U.S. INCREASING MILITARY PRESENCE IN LATIN AMERICA

U.S. seeks to increase its military
presence in Latin America

LACIS denounces “military-naval maneuvers diplomacy”

The increase in U.S. military activities in Latin America is the result of Latin American countries exercising their national sovereignty. This disturbs the geopolitical and geostrategical strategists in Washington who wish to gradually reestablish their lost hegemony in the entire hemisphere, despite the risk of provoking a dangerous increase in sociopolitical tensions south of the Rio Grande.
This is the conclusion of an analysis made by Mexican and Latin American specialists brought together by the Latin American Circle for International Studies (LACIS), a non-governmental organization dedicated to research, analysis and reflection, based out of Mexico City.
The specialists brought together by the LACIS emphasize that Latin American public opinion has, to a large extent, been unaware of the package of military operations included in the Partnership of the Americas program, which includes the recently concluded Unitas 2008 military-naval maneuvers in the Atlantic and Pacific, as well as another series of exercises in Central America, South America and the Caribbean.
The U.S. government, the specialists say, have placed the 4th Fleet on permanent alert as of July 1. This fleet’s operations were re-launched just this year as part of the Southern Command forces, within a package of emergency measures designed to reestablish Washington’s political control over Latin America.
With this in mind, the strategists in the White House, the State Department, and the Pentagon have not found no better solution at hand than dusting off the tactics of the Cold War that failed at the time and which sparked justified indignation among the peoples of Latin America and the nationalist governments of the region.
These types of military-naval maneuvers, which in 2008 officially lasted from April to October, included almost 60 days of participation by the nuclear--powered ballistic missile submarine USS George Washington, whose presence in Latin American waters violates the spirit and the letter of the Treaty for the Prohibition of Nuclear Weapons in Latin America and the Caribbean (the Treaty of Tlatelolco).
The United States is one of the signatory countries to Protocols I and II of the Treaty of Tlatelolco, through which it formally committed itself to respect the military de-nuclearization of Latin America, not only in terms of the territories of the countries of the region, but also in any possessions, permanent or temporary (such as Guantánamo) that it might have, de jure or de facto, in the geographical field of the treaty’s application.
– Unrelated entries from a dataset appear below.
r²SCAN gives SiSn2 (P-3, trigonal) a density of 4.93 g/cm³, an energy above competing phases of 60 meV/atom, a cohesive energy of 3.67 eV/atom and a states at Fermi level of 0.14 per eV per atom.

r²SCAN gives K2MgO4Si (C222_1, orthorhombic) a density of 2.70 g/cm³, an energy above competing phases of 10 meV/atom and a cohesive energy of 5.09 eV/atom.

r²SCAN with independent particles and HSE06's gap gives CaBe(CO3)2 (C2221) (gap: HSE06, wavelength: 589, thickness: 500) a spread of the onset of absorption between polarisations of 0.30 eV, an absorption coefficient at 589 nm of 0.00 per μm, a limiting solar efficiency of a film 500 nm thick of 0.0 %, an electronic permittivity by independent particles of 2.32 and a Abbe number of 64.7.

r²SCAN predicts that the (21-30) surface of LaAg3Sc2O6 (P63/mcm) has a surface energy of 0.82 J/m2.

r²SCAN+rVV10 predicts that GeSe4Te (P2_1/m, monoclinic) has a net magnetic moment of 0.00 μB/atom.

r²SCAN+rVV10 predicts that Al3O6Sb (P-31m, trigonal) has a formation energy of -2.64 eV/atom.

r²SCAN predicts that Lu2Ru10Sn5Ta2Ti (I4/mmm, tetragonal) has a volume of 16.2 Å³/atom.

r²SCAN+U predicts that Fe4NiO8Zn (F-43m, cubic) has a formation energy of -1.59 eV/atom.

HSE gives O9Pa2Sn4 (I4/m, tetragonal) a computed band gap of 3.27 eV.

r²SCAN gives Al2LaV (R-3m, rhombohedral) a net magnetic moment of 0.00 μB/atom.

r²SCAN+U predicts that BiCs2Cu3F11 (Cm, monoclinic) has a largest atomic moment of 0.81 μB, a magnetisation of 0.00 T and a lead of parallel spins over the best other order of -23.9 meV per magnetic atom.

r²SCAN+rVV10 predicts that Cr2Se5Si (P-1, triclinic) (remark: the magnetic order is undecided) has a largest atomic moment of 3.02 μB, a magnetisation of 0.38 T and a lead of parallel spins over the best other order of 0.0 meV per magnetic atom.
DFT results

Compound	Space group	Theory	Result	experiment
AsEuLiS3	P2_1/c	r²SCAN	calculated E_gap 0.00 eV	band gap = 2.0 eV
Ag2BaCuO8V2	P-1	r2SCAN+U	formation energy per atom -1.93 eV/atom	-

Simulation summary

Calculations on Zn<sub>2</sub>MgO<sub>3</sub> (space group P-3m1) with WC yield a computed band gap of 1.95 eV. In the lab, Zn2MgO3 (alloy, P63mc) shows a band gap of 3.99 eV (film, optical transmission).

Computed values

tetradymite-type Bi2Se2Te, free-standing 2D crystal, 3L by HSE06@PBE -> ionization energy 5.7 eV
Nb2TaMoS4Se4, sheet by PBE+SOC -> work function 5.7 eV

DFT results

Formula & Symmetry & Method & ΔEf [eV/atom] \\
\hline
cubic Fr₂KLaI₆ & Fm-3m & r2SCAN meta-GGA & -1.9 \\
Computed values

* Ba3MnSn2O9 in P-3m1, (0001) surface, ending in Sn over BaO3, from the bulk band edges: hybrid DFT (HSE06) ionisation energy 6.5 eV
* ZnBe2Se3 in Cc, (101) surface, ending in Se over ZnBe2Se, from the bulk band edges: hybrid DFT (HSE06) ionisation energy 6.3 eV
* Fe5O8(111) slab in C2/m, monoclinic, O-terminated, with Fe2O2, O and Fe beneath, from the bulk band edges: DFT (r2SCAN) ionisation energy 6.2 eV
* SnN2Se2 in C2/m, (100) surface, ending in Se over N, from the bulk band edges: hybrid DFT (HSE06) ionisation energy 6.8 eV
* Mn2VO3(PO4) in Cm, monoclinic, (010) surface, Mn-terminated, with O beneath, from the bulk band edges: r2SCAN+U ionisation energy 5.6 eV
* Cd2TeSe in P3m1, (11-20) surface, ending in Cd2TeSe over Cd2TeSe, from the bulk band edges: r2SCAN+rVV10 ionisation energy 5.5 eV
* AgSnO(AsO4) in C2/c, (100) surface, ending in O over O and AgSnOAs, from the bulk band edges: hybrid DFT (HSE06) ionisation energy 7.2 eV
* SrZrGe2O7(100) slab in C2, monoclinic, GeO-terminated, with O beneath, from the bulk band edges: DFT (r2SCAN) ionisation energy 8.1 eV
* α-YSF(100) slab in P4/nmm, tetragonal, YSF-terminated, with YSF beneath, from the bulk band edges: hybrid DFT (HSE06) ionisation energy 6.2 eV
* BaCuTe2O7(010) slab in Ama2, orthorhombic, terminated by half a plane of O, with O beneath, from the bulk band edges: hybrid DFT (HSE06) ionisation energy 8.7 eV
* KPb2Br5 in I4/mcm, (001) surface, ending in half a plane of K over 2 Br, from the bulk band edges: hybrid DFT (HSE06) ionisation energy 6.1 eV
* MgP2O6(110) slab in C2/c, monoclinic, O-terminated, with P beneath, from the bulk band edges: DFT (r2SCAN) ionisation energy 10.6 eV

{"formula": "HfNiGe2Si2", "sg": "F222, no. 22", "xc": "PBE", "V/N [A^3/atom]": 16}
{"formula": "PbSrTi2O6", "sg": "P4/mmm, no. 123", "case": "under an applied pressure of 5 GPa", "xc": "PBE", "remark": "doubtful", "electron band mass [m_0]": 0.62}
{"formula": "MgZnCl4", "sg": "C2/m, no. 12", "case": "+0.8% (100) biaxial strain", "xc": "PBE+D3(BJ)", "V/N [A^3/atom]": 22}
{"formula": "MoSi2-type Au2Al", "sg": "I4/mmm", "xc": "PET-OMat-S (machine-learned potential)", "V/N [A^3/atom]": 17}
{"formula": "Sr2TiSnO6", "sg": "Fm-3m", "case": "+2% uniaxial strain along [110]", "xc": "PBEsol", "remark": "doubtful", "electron band mass [m_0]": 2.55}
{"formula": "face-centered cubic Co", "experimental value": "Co (cubic close-packed (fcc), nanocrystalline, Fm-3m): ordered moment 1.8 μB (film, 21.6 nm, for Co, 300 K, SQUID magnetometry)", "xc": "PBEsol", "average DOS within approximately ±0.2 eV of the Fermi level [states/eV per atom]": 1.122, "mean Fermi velocity ⟨vF⟩ [10⁵ m/s]": 3.862, "degree of spin polarisation around EF [%]": -73.22, "highest spin magnetic moment among all atomic sites [Bohr magnetons]": 1.706}
{"formula": "LiNbF3", "sg": "P6_3/mmc, no. 194", "xc": "AM05", "average DOS within approximately ±0.2 eV of the Fermi level [states/eV per atom]": 1.242}
{"formula": "Li2PbPAs", "sg": "P4mm, no. 99", "xc": "r2SCAN+D3(BJ)", "average DOS within approximately ±0.2 eV of the Fermi level [states/eV per atom]": 0.378}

Simulation summary

DFT-r2SCAN predicts that La3Mg2Ag3 (P6_3/mcm, No. 193) has a mean La Bader volume of 28.5 Å³, a mean Mg Bader volume of 10.1 Å³ and a mean Ag Bader volume of 35.3 Å³.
Calculated properties

CO₂ (P4₂/mnm) was studied in r2SCAN+rVV10 (remark: doubtful: it includes the strain energy of another functional's geometry), where its energy per atom referenced to the Pa3̄ structure equals 8.45 meV atom⁻¹.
Calculated properties

r2SCAN+rVV10 gives beta-beryllium iodide (300 K) a phonon frequency at 50% of cumulative κ_lat (grain size 100 nm) of 24 cm-1 and a phonon frequency at 90% of cumulative κ_lat (grain size 100 nm) of 88 cm-1.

First-principles data

At the PET-OMat-S (machine-learned potential) level, neutral I on the Na site (I_Na) in NaIn2GaI4 (space group P2/m) (32-atom supercell, referenced to the pure elements) shows a formation energy of 2.86 eV.
At the DFT-HSE06 level, neutral Ni on the As site (Ni_As) in Zr2NiAsP (space group P63/mmc) (30-atom supercell, referenced to the pure elements) (remark: doubtful: it includes the strain energy of another functional's geometry) shows a formation energy of 3.28 eV.
At the PET-OMat-S (machine-learned potential) level, a neutral Sn vacancy in Cu2ZnSnS4 (space group P-42m) (32-atom cell, from the pure elements) shows a formation energy of 3.18 eV.
According to DFT-r2SCAN, a neutral Pd vacancy (site 1 of 5) in MnPd14Ag (space group P4/mmm) (32-atom cell, from the pure elements) has a formation energy of 1.34 eV.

DFT results

[r²SCAN+rVV10] monoclinic Cs3SbSe4 [P21/m]: average volume per atom = 41.1 Å³ per atom
[DFT-r2SCAN] monoclinic LaBiCu2S4 [Pm]: formation enthalpy = -0.97 eV per atom
[DFT-HSE06] tetragonal Tl4WO5 [I4]: formation enthalpy = -1.24 eV per atom
[DFT-r2SCAN] trigonal K3Nb3O6(BO3)2 [P31m]: high-frequency dielectric constant = 4.08, lowest optical phonon frequency ω_opt(Γ) = 82 cm^-1, maximum zone-center phonon frequency with LO-TO splitting = 1412 cm^-1
[DFT-r2SCAN] cubic Sr2PtAs [Fm-3m]: net magnetization = 0.00 Bohr magnetons per atom
[r²SCAN+rVV10] Ge(NH2)2 [Cmc21]: density = 2.64 g/cm3, energy relative to competing phases = 70 meV/atom, cohesion energy = 3.53 eV per atom
[HSE06+D3] trigonal CdSb2Po2Br4 [P3m1]: average volume per atom = 31.3 Å³ per atom
[DFT-HSE06] ZnSiAs2 [P-42c]: average volume per atom = 21.6 Å³ per atom
[PBEsol, quasi-harmonic to first order] hexagonal Hf5CuSb3 [P63/mcm]: average linear thermal expansion coefficient at 300 K (PBEsol) = 9.7 ppm/K, average linear thermal expansion coefficient from 300 to 1000 K calculated with PBEsol = 10.1 ppm/K, thermodynamic Gruneisen parameter γth from PBEsol at T = 300 K = 1.88, (∂P/∂T)_V at 300 K from PBEsol = 3.88 MPa/K
[r²SCAN+D4] rhombohedral Ga3GeS3 [R-3m]: formation enthalpy = -0.63 eV per atom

Nevertheless, Washington has not had the slightest hesitation in introducing nuclear weapons in Latin American waters of the Atlantic and Pacific.
According to the specialists brought together by the LACIS, the main reason for this aggressive policy by the United States can be found in the increasingly firm decision of the Latin American countries to act in accordance with their own interests and to fully exercise their own sovereignty, taking their distance from the hegemonic policy guidelines that Washington has traditionally employed in the region.
The fact that the nations of Latin America are seeking and implementing their own integration programs and freely choosing the most appropriate partners in the international community to develop a mutually beneficial collaboration in different fields -political, economic, technological, and cultural- has led to an extreme reaction in the U.S. power structure.
If to this we add the sovereign decision adopted by some of these countries -particularly Brazil, Colombia, and Venezuela and to a lesser extent, Argentina— to become modernized nations and to increase their military power, we can understand that the White House is particularly concerned over an independent approach on the part of these nations that accelerates the gradual loss of U.S. influence in the region and the impunity with which the major consortia of that country have taken advantage of and benefitted from the opening of the Latin American economies.
In fact, the specialists surveyed by the LACIS point out that the United States has been gradually left without reliable, unconditional allies. Today Washington can only count on Colombia and Peru, countries that still consider their relationship with the White House to be an absolute priority, even though at the same time they do not display a true disposition to support the North Americans in a really committed way, especially in terms of possible military interventions.
Recently, high-level Colombian and Peruvians officials reacted with very little enthusiasm to the proposal to transfer the U.S. American military air base that is currently located at Manta, Ecuador to their respective countries.
One of the consequences of this new situation, the specialists consulted by the LACIS conclude, is Washington’s decision to use all the resources within its command to increase its influence and military presence in Panama.
With this in mind, the LACIS calls on the peoples and governments of Latin America to present a united front in response to the new onslaught of a hegemonic policy that is historically condemned to failure.